Rémy Belvaux: Man Bites Dog

C'est arrivé près de chez vous is a satirical Belgian black comedy pseudo-documentary. In this film, a film crew follows a serial killer, recording his crimes and their own grotesque commentary for the documentary they are making. Beginning as impartial observers, they find themselves drawn into increasingly chaotic violence.

Benoît is a charming and charismatic young man, in a healthy relationship with his mother, who plays the piano and has long discussions about everything that comes to mind, be it architecture, philosophy, pigeons or classical music. He is also a serial killer who burgles for a living. A film crew of three joins Benoît on his sadistic adventures, recording them as a non-interfering documentary. Benoît introduces them to his parents and friends while explaining in detail the intricacies of his craft.

Benoît then visits an area with high-rise buildings, explaining that it is more economical to attack old people than young couples as the former have more cash and are easier to kill. In the next scene, he shouts loudly at an old woman, causing her to have a heart attack. As she lies dying, he casually remarks that this method has saved him a bullet. Benoît goes on with his stories and murders, picking on anyone who gets in his way: women, children, immigrants, and postmen - his favorite pastime. He even kills an acquaintance while celebrating his own birthday when everyone is eating dessert.

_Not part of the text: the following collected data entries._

Calculated properties

According to r2SCAN+rVV10, TaOCl<sub>2</sub> (C2/m, No. 12) has a crystal density of 5.59 g/cm^3 and a cohesive energy per atom of 5.61 eV/atom.

At the r2SCAN level, MgCs<sub>3</sub>Cl<sub>5</sub> (I4/mcm, No. 140) shows a crystal density of 3.13 g/cm^3, a decomposition energy ΔE<sub>d</sub> (compound minus competing phases) of 3 meV per atom and a cohesive energy per atom of 3.40 eV/atom.

According to r2SCAN, RuErSi (Pnma, No. 62) has a crystal density of 9.43 g/cm^3, a decomposition energy ΔE<sub>d</sub> (compound minus competing phases) of -25 meV per atom and a DOS at the Fermi level of 0.76 per eV per atom.

At the r2SCAN level, Rh<sub>7</sub>Mg<sub>2</sub>Sc<sub>2</sub>P<sub>6</sub> (Pn-3m, No. 224) shows a crystal density of 7.05 g/cm^3, a decomposition energy ΔE<sub>d</sub> (compound minus competing phases) of 23 meV per atom, a cohesive energy per atom of 5.13 eV/atom and a DOS at the Fermi level of 0.31 per eV per atom.

According to r2SCAN+rVV10, Hg<sub>3</sub>SiO<sub>5</sub> (P-1, No. 2) has a crystal density of 8.42 g/cm^3 and a cohesive energy per atom of 3.58 eV/atom.

At the PBEsol level, ThTe<sub>2</sub> (P-3m1, No. 164) shows a crystal density of 6.96 g/cm^3.

At the r2SCAN level, AlRu<sub>2</sub>Ac<sub>2</sub> (Cmce, No. 64) shows a crystal density of 9.57 g/cm^3, a cohesive energy per atom of 4.97 eV/atom and a DOS at the Fermi level of 0.545 per eV per atom.

As measured, K2ZnO2 (Ibam) has a density of 3.45 g/cm³ (single crystal, X-ray density). According to r2SCAN, orthorhombic potassium zinc oxide K$_2$ZnO$_2$ (Ibam) has a crystal density of 3.49 g/cm^3, a decomposition energy ΔE<sub>d</sub> (compound minus competing phases) of -18 meV per atom and a cohesive energy per atom of 3.24 eV/atom.

At the r2SCAN level, Pd<sub>3</sub>LaB (Pm-3m, No. 221) shows a crystal density of 9.20 g/cm^3, a decomposition energy ΔE<sub>d</sub> (compound minus competing phases) of 174 meV per atom, a cohesive energy per atom of 5.04 eV/atom and a DOS at the Fermi level of 0.79 per eV per atom.

At the r2SCAN+rVV10 level, Na3YCl6 (Fddd) shows a crystal density of 2.38 g/cm^3 and a cohesive energy per atom of 3.92 eV/atom.

Experiment gives TiAl2 (I41/amd) a density of 3.512 g/cm³ (X-ray density). According to r2SCAN, TiAl2 (I41/amd) has a crystal density of 3.59 g/cm^3, a decomposition energy ΔE<sub>d</sub> (compound minus competing phases) of -20 meV per atom, a cohesive energy per atom of 4.43 eV/atom and a DOS at the Fermi level of 0.33 per eV per atom.

At the PBE level, IrBa<sub>2</sub> (Fm-3m, No. 225) shows a crystal density of 7.36 g/cm^3, a decomposition energy ΔE<sub>d</sub> (compound minus competing phases) of -63 meV per atom, a cohesive energy per atom of 3.83 eV/atom and a DOS at the Fermi level of 0.84 per eV per atom.

At the r2SCAN level, YRhGe (Pnma) shows a crystal density of 7.83 g/cm^3, a cohesive energy per atom of 5.53 eV/atom and a DOS at the Fermi level of 0.397 per eV per atom.

According to r2SCAN, Ti<sub>2</sub>YSi (Cmcm, No. 63) has a crystal density of 4.45 g/cm^3, a decomposition energy ΔE<sub>d</sub> (compound minus competing phases) of 21 meV per atom, a cohesive energy per atom of 5.07 eV/atom and a DOS at the Fermi level of 0.62 per eV per atom.

Measurements on V2Ca3O8 (R3c) find a density of 3.177 g/cm³ (X-ray density). According to r2SCAN, V<sub>2</sub>Ca<sub>3</sub>O<sub>8</sub> (C2/m, No. 12) has a crystal density of 3.47 g/cm^3, a decomposition energy ΔE<sub>d</sub> (compound minus competing phases) of 1 meV per atom and a cohesive energy per atom of 6.01 eV/atom.

According to r2SCAN, Ga<sub>10</sub>Co<sub>2</sub>Ti<sub>2</sub>H (I4mm, No. 107) (NM calculation) has a crystal density of 7.14 g/cm^3, a cohesive energy per atom of 3.53 eV/atom and a DOS at the Fermi level of 0.325 per eV per atom.

At the r2SCAN+rVV10 level, TaCdLi<sub>3</sub>O<sub>5</sub> (P-1, No. 2) shows a crystal density of 6.32 g/cm^3, a decomposition energy ΔE<sub>d</sub> (compound minus competing phases) of 86 meV per atom and a cohesive energy per atom of 5.25 eV/atom.

At the r2SCAN level, GaLaGeO<sub>5</sub> (Pbam, No. 55) shows a crystal density of 6.27 g/cm^3, a decomposition energy ΔE<sub>d</sub> (compound minus competing phases) of 13 meV per atom and a cohesive energy per atom of 5.68 eV/atom.

At the LDA level, V<sub>6</sub>TlS<sub>8</sub> (P-3, No. 147) shows a crystal density of 5.77 g/cm^3 and a DOS at the Fermi level of 0.44 per eV per atom.

According to BEEF-vdW, Pd<sub>6</sub>LaCa (P4/mmm, No. 123) has a crystal density of 8.98 g/cm^3 and a DOS at the Fermi level of 0.43 per eV per atom.

At the r2SCAN level, Mg<sub>2</sub>AlO<sub>5</sub>B (P2/m, No. 10) shows a crystal density of 3.43 g/cm^3, a decomposition energy ΔE<sub>d</sub> (compound minus competing phases) of 9 meV per atom and a cohesive energy per atom of 6.06 eV/atom.

At the r2SCAN level, La<sub>3</sub>SbS<sub>3</sub> (Cc, No. 9) shows a crystal density of 5.69 g/cm^3 and a cohesive energy per atom of 5.49 eV/atom.

At the r2SCAN+rVV10 level, AuLuSi (P-6m2, No. 187) shows a crystal density of 11.81 g/cm^3, a decomposition energy ΔE<sub>d</sub> (compound minus competing phases) of -72 meV per atom, a cohesive energy per atom of 5.24 eV/atom and a DOS at the Fermi level of 0.13 per eV per atom.

At the r2SCAN level, W<sub>3</sub>Ta<sub>5</sub>ZrLa (P4/nmm, No. 129) shows a crystal density of 14.35 g/cm^3, a decomposition energy ΔE<sub>d</sub> (compound minus competing phases) of 63 meV per atom, a cohesive energy per atom of 7.34 eV/atom and a DOS at the Fermi level of 0.99 per eV per atom.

The members of the film crew, who at first perceive Benoît aloof and wary, gradually become involved, at first as mere spectators, but over time becoming more and more involved in the murders. During the filming one cameraman dies, followed by another. Their deaths are referred to in the director's cut as an industrial risk.

After an unsuccessful attempt to murder the postman Benoît is arrested, but he soon escapes from prison. He finds his girlfriend Valérie murdered in a particularly brutal way and then it turns out that his mother has also been murdered. Benoît decides to leave town and goes to check on his hiding place in a dilapidated house. The last thing the camera captures is Benoît being shot dead by an unseen vigilante and then the director being shot, the cameraman trying to escape and finally, the cameraman himself as the camera falls out of his hands.

The film was shot on black and white film and was produced with an extremely small budget by four students under the direction of director Rémy Belvaux. The idea for the film came from a discussion about how to make a documentary with no money. Much of the funding for the film came from the Belgian province of Namur and from the families and friends of the filmmakers, many of whom appear in the film, although some were unaware of the controversial nature of its content. According to an essay written by André Bonzel (second director), the family of Benoît Poelvoorde (third director) knew nothing about the film's plot. Benoît's mother thought they were making an ordinary documentary and had no idea that the footage would be used in a film in which Benoît is a serial killer.